Title: The Trial of the Chicago 7
Director: Aaron Sorkin.
Genre: Drama, History, Comedy.
Main Cast: Eddie Redmayne, Sacha Baron Cohen, Mark Rylance, Yahya Abdul-Mateen III, Jeremy Strong, Frank Langella, Joseph Gordon Levitt.
Runtime: 129 mins.
MDb rating: 7.9/10.
My rating: 8.5/10.
Quick summary: Riots spread across the city of Chicago at a Democratic convention in 1968. The following year, seven peaceful protestors and the chairman of the Black Panthers are standing trial for ‘inciting violence by crossing state lines’. Is there truth to the case or are the Government simply trying to pin the blame on someone else?
We all love a good courtroom drama, don’t we? The back and forth between the prosecution and the defence grips our attention as they trade witty barbs. The star lawyers push the boundaries set in place by a judge who struggles to hide their true feelings on the case. Add in a true story and you have me hooked! You don’t have to be totally accurate to the truth, either. I didn’t know this was a real story until I watched the trailer so I believe you, oh mighty director.
The Trial of the Chicago 7 has all of this in spades. The story is set up through a fast-paced montage showing some of our main character’s reasons for travelling to Chicago in 1968. We are introduced to Tom Hayden (Redmayne), Abbie Hoffman (Cohen), Jerry Rubin (Strong) and Bobby Seale (Abdul-Mateen). Hayden, Hoffman and Rubin are travelling with the intent to protest the ongoing war in Vietnam. There are obviously four other protestors on trial during the film but these three are the main focus of the proceedings. Bobby Seale is the chairman of the Black Panthers and has no intention of protesting any war. He just wants to ‘be in the thick of it’, and that is his only crime.
We then jump forward a year to the prosecution of these men for inciting violence by crossing state lines. They are accused of using the protests to promote attacks against the Chicago Police Department after riots break out across the city on one night of demonstrating. The story is then told through flashbacks and witness testimony.
I am not a modern American history buff by any means. I studied history in secondary school/high school but I didn’t know about the 1968 riots. The combination of interesting subject matter and Aaron Sorkin’s storytelling made this a brilliant watch. My brother turned to us at one stage and said that he could watch it all night. I 100% agree. If they dramatised the whole trial and livestreamed it with the same cast I would probably tune in for long periods at a time.
There are some wonderful individual performances in this movie. Sacha Baron Cohen proves once again that he should be taken seriously no matter what genre he is starring in. He is probably the best thing about this movie, playing the charismatic, pot-smoking and extremely intelligent Hoffman.
Eddie Redmayne plays the polar opposite Tom Hayden, a student leader who has no time for Hoffman’s tendency to joke around.
Mark Rylance, Jeremy Strong, Yahya Abdul-Mateen II and John Carroll Lynch also manage to shine in this ensemble piece.
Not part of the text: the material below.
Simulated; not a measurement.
{"fragment": "SiH2Br", "formula": "SiH2Br", "face": "tetragonal WSi₂(112)", "about": "Part of a network of reactions for the thermal atomic layer deposition of WSi2 on itself. The slab was cut from the crystal at rev-vdW-DF2's lattice (a = 3.226, c = 7.858 Å), and is 8.4 Å thick, with its lowest 57% of atoms held and Si outermost. In rev-vdW-DF2 it had the lowest surface energy of 19 endings of 9 low-index faces that aren't polar, each in its smallest cell, at chemical potentials midway between those of the film's equilibria with its two neighbouring solids. In rev-vdW-DF2's tests of this slab with Cl, CO and an adatom, a finer k-mesh than the energies' moved an energy of adsorption by up to 0.005 eV (0.3%), a wider cell (where the site was the same) by 0.04 eV (2.4%), and more held layers by 0.09 eV (5.5%), where the percentages are of those energies' mean size. Its outer atoms shift off their symmetric places, in patterns that lie within 0.02 eV a cell of one another. The film is taken to be this form of the crystal, though it may grow in another, or be amorphous.", "method": "Plane-wave PAW DFT. rev-vdW-DF2 made the structures and vibrations, from starts that learned potentials proposed, and r²SCAN+rVV10, optB88-vdW and RPBE are single points on those structures. optB88-vdW is close kin to rev-vdW-DF2, so their agreement shows little, and RPBE has no dispersion, so it binds large fragments too weakly. A star marks what is adsorbed. Each fragment is alone in its cell on a clean face, where a film that grows is crowded and rough. Energies are electronic, with no zero-point energy unless they say so. The slab is W24Si60, with its lowest 48 atoms held, in a cell of 1.24 nm² by 25 Å, with a dipole correction. Its k-mesh is 2×2 shifted for structures and 3×3 for energies, which are extrapolated from a Gaussian smearing of 0.2 eV. Each energy had a search for lower electronic states. rev-vdW-DF2's also tested for a magnet, and the other methods have spin only where it found one. Free molecules and solids were relaxed in rev-vdW-DF2 too, in cells and meshes of their own, and each method has one cutoff for them and the slab. Atoms count as bonded within 1.22 times the sum of their covalent radii plus 0.1 Å, and hollows of different stacking aren't told apart.", "search": "The learned potential PET-MAD relaxed 40 starts, which were made by docking it at random sites. It then tried 16 changes to the lowest. Another learned potential relaxed 96 more starts. DFT relaxed 4 of the proposed structures.", "known_errors": ["Against 9 binding energies of H, O and small molecules on Ru, Rh and Ir, derived from measurements, the mean absolute error was 0.33 eV (29% of the mean size) in rev-vdW-DF2, 0.49 (43%) in r²SCAN+rVV10, 0.33 (29%) in optB88-vdW and 0.29 (25%) in RPBE. In rev-vdW-DF2, all of them were too strong. RPBE's error is mostly that of NH₃ and two alkanes, which it binds too weakly or not at all. In rev-vdW-DF2, 7 differences between them of over 0.2 eV (0.61 on average) were 25% off, and 100% had the right sign. So rev-vdW-DF2 missed our pass mark (0.2 eV and 25%, with differences under 50% off and 85% right in sign). Trends between faces are barely tested. No measured case had a halogen, a precursor or a large ligand, or was on Mo or a compound.", "A random 75 early fragments were searched again, about three times as hard and from another seed. In rev-vdW-DF2 that found a state over 0.1 eV lower (3% of a mean formation energy) in 6 of them, by at most 0.8 eV. The larger ones among them had had about 50 to 65 starts on PET-MAD, where later ones have 112."], "first_starts_that_became_something_else_on_PET-MAD": {"SiH2* + Br*": 12}, "formation_energy_eV": {"reaction": "SiH4(g) + HBr(g) → SiH2Br* + 1.5 H2(g)", "rev-vdW-DF2": -1.74, "r²SCAN+rVV10": -1.85, "optB88-vdW": -1.8, "RPBE": -1.21, "range": "0.64 eV, 39% of their mean size (0.11 eV without RPBE)", "signs": "agree"}, "in_rev-vdW-DF2": {"bonded": "Si to 1 Si", "bonds_to_the_slab_Å": {"Si1–Si(s)": [2.35]}, "own_bonds_Å": {"Si1–H2": 1.49, "Si1–H3": 1.5, "Si1–Br4": 2.26}, "bader_charge_e": -0.08, "bader_charges_e": {"Si1": 1.86, "H2": -0.63, "H3": -0.63, "Br4": -0.68}, "work_function_eV": {"clean": 4.63, "with_it": 4.75}, "largest_move_of_a_slab_atom_Å": 0.09, "wavenumbers_cm-1": "14 27 59 74 283 387 435 621 726 890 2127 2148", "structure_Å": "Si1 0.00 0.00 2.42; H2 -0.98 -0.93 3.06; H3 1.35 -0.17 3.04; Br4 -0.67 2.10 2.92; Si(s) 0.09 -0.16 0.08"}, "run_times": ["a search for a fragment's poses with the learned potential PET-MAD (88 atoms): 192 s on 16 vCPUs (Intel Xeon).", "relaxations with a learned potential, and not DFT (88 atoms): 10 s on one shared H100.", "rev-vdW-DF2 relaxation of a slab, 5 runs (84 to 88 atoms): 26 to 163 s each on 16 vCPUs (AMD EPYC).", "rev-vdW-DF2 single point on a slab, with a search for lower electronic states, 3 runs (84 to 88 atoms): 16 to 200 s each on 16 vCPUs (AMD EPYC).", "r²SCAN+rVV10 single point on a slab, with a search for lower electronic states, 2 runs (84 to 88 atoms): 82 to 140 s each on 16 vCPUs (AMD EPYC, Intel Xeon).", "optB88-vdW single point on a slab, with a search for lower electronic states, 2 runs (84 to 88 atoms): 29 to 72 s each on 16 vCPUs (AMD EPYC, Intel Xeon).", "RPBE single point on a slab, with a search for lower electronic states, 2 runs (84 to 88 atoms): 19 to 24 s each on 16 vCPUs (AMD EPYC).", "rev-vdW-DF2 force constants of an adsorbate by finite differences in the DFT code (88 atoms): 219 s on 16 vCPUs (AMD EPYC)."]}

Joseph-Gordon Levitt plays the lead prosecutor. I wasn’t impressed by his performance at all. I feel that like his last role in Project Power alongside Jamie Foxx, this was phoned in. His symbolic show of standing with the defendants even though he had just succeeded in getting them five years in a federal penitentiary each was cringeworthy. Is that Levitt’s fault? No, of course not, but his delivery of the embarrassing line was woeful which makes it worse.
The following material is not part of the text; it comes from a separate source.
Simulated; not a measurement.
{"formula": "Tl6ReCl12", "space_group": "R-3", "property": "plasma frequency and Fermi velocity", "method": {"name": "r²SCAN+rVV10", "program": "The DFT code and BoltzTraP2 26.3.1", "known_error": "In our tests on 28 metals, its plasma frequencies missed the measured ones by 13% in the median and were mostly too high, most of all in the magnets Fe and FeSn, at 1.7 and 2.6 times the measured."}, "notes": ["BoltzTraP2 interpolated the bands from 1476 irreducible k-points. The sums over the Fermi surface are at 300 K, without spin–orbit coupling. The plasma frequency is Drude's, unscreened. All electrons are taken to have one mean free path λ, which isn't calculated. Correlations that make electrons heavier are left out.", "These are the figures of the magnetic order that is given, and can change much with that order.", "The remaining notes are on the crystal's structure and ground state.", "Without a U, r²SCAN+rVV10 can turn an insulating oxide or halide with moments into a metal.", "The magnetic orders were compared without spin–orbit coupling, which is strong on Re, and can change which is lowest.", "r²SCAN+rVV10 can give a metal moments that are too large, or that the real one lacks, and can choose the wrong order."], "values": {"plasma_frequency_eV": 0.98, "rms_fermi_velocity_1e5_m_per_s": 1.58, "resistivity_times_mean_free_path_1e-16_ohm_m2": 86.1, "lowest_plasma_frequency_eV": 0.66, "highest_plasma_frequency_eV": 1.11, "resistivity_times_mean_free_path_along_best_axis_1e-16_ohm_m2": 70.5, "resistivity_times_mean_free_path_along_worst_axis_1e-16_ohm_m2": 154, "spin_polarisation_of_current_percent": 100}, "structure": {"cell": {"a": 12.755, "c": 11.794}, "sites": [["Tl", "18f", 0.0482, 0.2746, 0.6206], ["Re", "3a", 0, 0, 0], ["Cl", "18f", 0.0364, 0.2033, 0.377], ["Cl", "18f", 0.068, 0.1722, 0.8876]], "relaxed_in": "r²SCAN+rVV10", "starting_structure": "a calculated one from the Alexandria database"}, "ground_state": {"method": "r²SCAN+rVV10", "program": "dft", "energy_above_hull_meV_per_atom": 134, "magnetic_order": "ferromagnetic"}, "notes_on_the_results": {"notes": ["The plasma frequency is 1.11 eV in the ab plane and 0.66 along c, with a root mean square of 0.98.", "The resistivity times λ is 70.5 × 10⁻¹⁶ Ω m² in the ab plane and 154 along c, with a harmonic mean of 86.1.", "The mean plasma frequency is 0.98 eV for the majority spin and 0.05 eV for the minority spin, which add in squares. In these sums the two spins have 0.43 and 0.00 states per eV and atom. With one relaxation time, the current's spin polarisation is 100%, in favour of the majority spin.", "The remaining notes are on the crystal's structure and ground state.", "The ground state's Fermi level lies about 0.2 eV below a gap of about 0.9 eV, with 2 holes between them for every 19 atoms."]}, "run_times": {"this_property": ["r²SCAN+rVV10 single point with band energies, 12 runs (19 atoms, 160 k-points, spin-polarised): from 44 s (bands at 32 k-points) to 3.4 min (bands at 492 k-points) on 16 vCPUs (Intel Xeon), summing to 23 min.", "BoltzTraP2, band interpolation and Boltzmann transport, 5 runs (19 atoms, 9 bands): from 2 s (32 irreducible k-points) to 13 s (1,476 irreducible k-points) on 4 vCPUs (AMD EPYC), summing to 23 s.", "Together these used 6.2 vCPU-hours."]}}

The most believable performance came from Frank Langella. The veteran actor plays the clearly biased Judge Hoffman. His insistence on disrupting the defence’s attempts to plead their case and his despicable treatment of Bobby Seale was enough to make me feel a well of anger rise up in my stomach. Frank Langella, who I’m sure is a lovely man, is now my enemy.
This film, while enjoyable, should make the viewer angry. Dealing with topics such as riots, suppression, oppression and racism from the late ’60s is different now. It is no longer just a chapter in a history book or a sub genre of films. It is happening on the streets of America right now. George Floyd lost his life because the lessons that were apparently learned over the last fifty years especially have been diluted and forgotten.
The scene where the police take their badges and name badges off so that they can safely beat the crap out of Hayden and co. should make the viewer think about videos on Twitter of police deliberately initiating violence with peaceful protestors earlier this year. Sorkin might not have had this social commentary in mind when he made the film but that’s the best thing about movies. Each viewer can take something different from each story. For me, it looks like not much has changed.
The Trial of the Chicago 7 is streaming on Netflix now!